During the performance, almost everything went smoothly as planned. The beginning started out smooth, with a fade-in component we tied in with the gain controller. We wanted to achieve the same effect with our closing, but were unable to given the unforeseen complications.
The overall performance was admirable and enjoyable as a whole, however, my fellow team members and I believe that it was a pity that we were unable to present the final product we intended to showcase at the performance. We know that we could have somehow prevented the situation by practicing even more on our own time and practicing the sequence in the auditorium before the actual class.
Conclusion:
Overall, I believe that as a team for this midterm project, Gabriel, Kyle and I worked amazingly together. Each of us was able to practice upon our audiovisual skills while showcasing the knowledge we were already more confident and familiar with. Together, we brainstormed various ideas and were able to finalize our opinions and concepts faster than any other team project I have ever been a member of. Our research into Thomas Wilfred was exhaustive, but I hope that in the future we could seek inspiration from a list of artists who have made a mark in the world of audiovisual art. In terms of creation, I believe that our group could have benefited from further extension into our visual components, making it seem more cohesive as a whole and practicing even more effects that will pivot us closer to the likes of Wilfred’s 3 crucial elements of Lumia art. Finally, in relation to our official execution during the performance, I think that we did the best we could with the circumstances we were stuck with at the time. In the previous section, I mentioned how we could have minimized the problem by practicing even more in order to prevent complications like ours from occurring in the future.

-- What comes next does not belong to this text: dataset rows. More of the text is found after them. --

DFT results

r2SCAN run on triclinic MoRe2Se4 in P1 finished: lattice parameter a = 6.727 Å, b = 6.731 Å, unit cell dimension c = 6.732 Å, ρ = 8.598 g cm⁻³, mean NN distance = 2.528 Å, shortest Mo nearest-neighbour distance = 2.539 Å
PBEsol run on trigonal ordered Cd0.5Zn0.5S in P3m1, (0001) plane strained biaxially by +1% finished: lattice parameter a = 3.977 Å, unit cell dimension c = 12.96 Å, ρ = 4.524 g cm⁻³, mean NN distance = 2.395 Å, shortest S nearest-neighbour distance = 2.318 Å, distance from sulfur to the furthest atom in its first coordination sphere = 2.518 Å
PBE run on orthorhombic TiNbGe4 in F222 finished: lattice parameter a = 5.053 Å, b = 8.700 Å, unit cell dimension c = 8.886 Å, ρ = 7.333 g cm⁻³, mean NN distance = 2.650 Å, shortest Nb nearest-neighbour distance = 2.669 Å
PBEsol run on tetragonal InTaO4 (indium orthotantalate) in P-4m2 finished: lattice parameter a = 3.510 Å, unit cell dimension c = 5.432 Å, ρ = 8.928 g cm⁻³, mean NN distance = 2.026 Å
PBE run on cubic Sc3GaC in Pm-3m finished: lattice parameter a = 4.483 Å, ρ = 3.992 g cm⁻³, mean NN distance = 2.427 Å [experiment: a = 4.47 Å (powder)]
PBEsol run on hexagonal ordered Zr0.5Ti0.5As in P-6m2, P-6m2 ordering, 27% unlike pairs finished: lattice parameter a = 3.699 Å, unit cell dimension c = 12.39 Å, ρ = 6.538 g cm⁻³, mean NN distance = 2.593 Å
PBE run on monoclinic PtNiGe2 in P21/m, (001) plane strained biaxially by -1% finished: lattice parameter a = 5.465 Å, b = 3.606 Å, unit cell dimension c = 6.179 Å, ρ = 10.88 g cm⁻³, mean NN distance = 2.416 Å, shortest Ge nearest-neighbour distance = 2.353 Å
r2SCAN run on cubic calcium titanium oxide, at 8 GPa finished: lattice parameter a = 3.810 Å, ρ = 4.082 g cm⁻³, mean NN distance = 2.063 Å, shortest Ti nearest-neighbour distance = 1.905 Å, distance from titanium to the furthest atom in its first coordination sphere = 1.905 Å, volumetric strain = -3.733 % [experiment: CaTiO3 (E2_1 (perovskite type), Pm-3m) at ambient pressure: a = 3.81 Å (listed as cubic, diffraction); CaTiO3 (Pnma) at ambient pressure: density = 4.02 g/cm³ (298 K)]
PBE run on monoclinic ordered Co2Hf0.5Zr0.5Si2 in C2/m, +0.75% uniaxial deformation along [001] finished: lattice parameter a = 10.36 Å, b = 3.732 Å, unit cell dimension c = 7.537 Å, ρ = 7.562 g cm⁻³, mean NN distance = 2.375 Å, shortest Si nearest-neighbour distance = 2.241 Å
PBE run on tetragonal ordered Hf0.25Zr0.25Ti0.5O2 in I-4, (001) plane strained biaxially by +1.2% finished: lattice parameter a = 5.047 Å, unit cell dimension c = 10.44 Å, ρ = 6.166 g cm⁻³, mean NN distance = 1.919 Å, shortest O nearest-neighbour distance = 1.867 Å, distance from oxygen to the furthest atom in its first coordination sphere = 1.869 Å
PBEsol run on rhombohedral MnCo3 in R-3m, (0001) plane strained biaxially by -1.5% finished: lattice parameter a = 7.793 Å, unit cell dimension c = 2.460 Å, ρ = 8.921 g cm⁻³, mean NN distance = 2.395 Å, shortest Co nearest-neighbour distance = 2.395 Å, distance from cobalt to the furthest atom in its first coordination sphere = 2.460 Å
PBE run on trigonal ordered Sn0.25Si1.25Ge0.5C in P3m1, +1.2% uniaxial deformation along [1-100] finished: lattice parameter a = 3.438 Å, unit cell dimension c = 17.37 Å, ρ = 4.256 g cm⁻³, mean NN distance = 1.992 Å, shortest Sn nearest-neighbour distance = 2.139 Å, distance from tin to the furthest atom in its first coordination sphere = 2.142 Å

What I learned from an individual perspective is how I need to conduct more practice in terms of my auditory compilation skills as well as hands-on research into the VIZZIE modules and components of Max. I wish that I can improve upon my skills in the future and with the upcoming project.
To end this documentation, I can honestly say that the project was a great lesson for me in terms of the teamwork it provided and the visually stimulating perceptions it granted me throughout its process. I look forward to working with my partners again.
Works Cited:
Orgeman, Keely. “A Radiant Manifestation in Space: Wilfred, Lumia.” Lumia: Thomas Wilfred and the Art of Light, Yale University Press, 2017, pp. 21–47.